Networks and industrial systems play a pivotal role in modern society, and their security has garnered increasing attention. Anomalies within industrial equipment may propagate through fault transmission, leading to a cascade of failures. Additionally, cyberattacks on equipment can result in significant losses. Therefore, in the realm of industrial and cyberspace domains, an effective multivariate time series anomaly detection system for monitoring equipment is instrumental in ensuring the healthy operation of the machinery. Nevertheless, detecting anomalies in numerous time series remains challenging, stemming from the absence of anomaly labels and the complexity of the data patterns.
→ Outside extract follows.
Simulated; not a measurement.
{"formula": "Lu3As2Se", "space_group": "P-3m1", "property": "Bader charges", "method": {"name": "r²SCAN, with Bader's analysis of the density", "program": "our DFT code", "known_error": "In our tests on over 100 crystals, our DFT code's and VASP's mean charges of an element differed by 0.01 e in the median, and by about 0.3 e at most, in perchlorates, where our DFT code's match a calculation with all the electrons."}, "notes": ["A Bader charge is not an oxidation state: in a salt it's usually smaller, and in an alloy it also counts how the atoms share the space.", "Our own script averages the atoms' charges, and gives any maximum of the density on a bond between two like atoms of a non-metal or metalloid to those atoms.", "Electrons between the atoms, as in an electride, count as an atom's unless the density has a maximum there."], "caution": "The crystal's structure or ground state is in some doubt; see the notes after the results.", "structure": {"cell": {"a": 4, "c": 9.819}, "sites": [["Lu", "1a", 0, 0, 0], ["Lu", "2d", "1/3", "2/3", 0.3206], ["As", "2d", "1/3", "2/3", 0.8333], ["Se", "1b", 0, 0, 0.5]], "relaxed_in": "r²SCAN", "starting_structure": "a calculated one from the Open Quantum Materials Database"}, "values": {"mean_charges_e": {"Lu": 1.75, "As": -1.88, "Se": -1.48}, "mean_basin_volumes_Å3": {"Lu": 14.9, "As": 30.4, "Se": 30.6}}, "ground_state": {"method": "r²SCAN", "program": "our DFT code", "energy_above_hull_meV_per_atom": 9, "magnetic_order": "none"}, "notes_on_the_results": {"notes": ["The remaining notes are on the crystal's structure and ground state.", "The crystal lies 9 meV per atom above another structure of this formula, one built by analogy with a form of Tm₃As₂Se, in space group Immm."]}, "run_times": {"this_property": ["Our DFT code, r²SCAN single point with Bader charges (6 atoms, 576 k-points): 11 s on 4 vCPUs (AMD EPYC)."]}}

Existing algorithms predominantly concentrate on modeling within the time domain, falling short in fully leveraging the informative features present in frequency domain data, resulting in diminished detection performance. This paper introduces STFT-TCAN, a model for anomaly detection in time series that seamlessly integrates information from both time and frequency domains for extracting data features. Sliding windows and the Short Time Fourier Transform (STFT) are utilized to construct a frequency matrix, effectively amalgamating the characteristics of both time and frequency domains within the time series. Furthermore, the model employs Temporal Convolutional Networks (TCN) and Transformer attention mechanisms (which combined to form the TCAN module) to capture the features of multivariate time series, thereby resulting in heightened detection accuracy. The proposed model undergoes validation on six publicly available datasets, showcasing the superior performance of the STFT-TCAN model in comparison to current baseline methods. It adeptly extracts features from both frequency and time domains in sequential data, thereby achieving state-of-the-art performance in tasks related to anomaly detection in multivariate time series.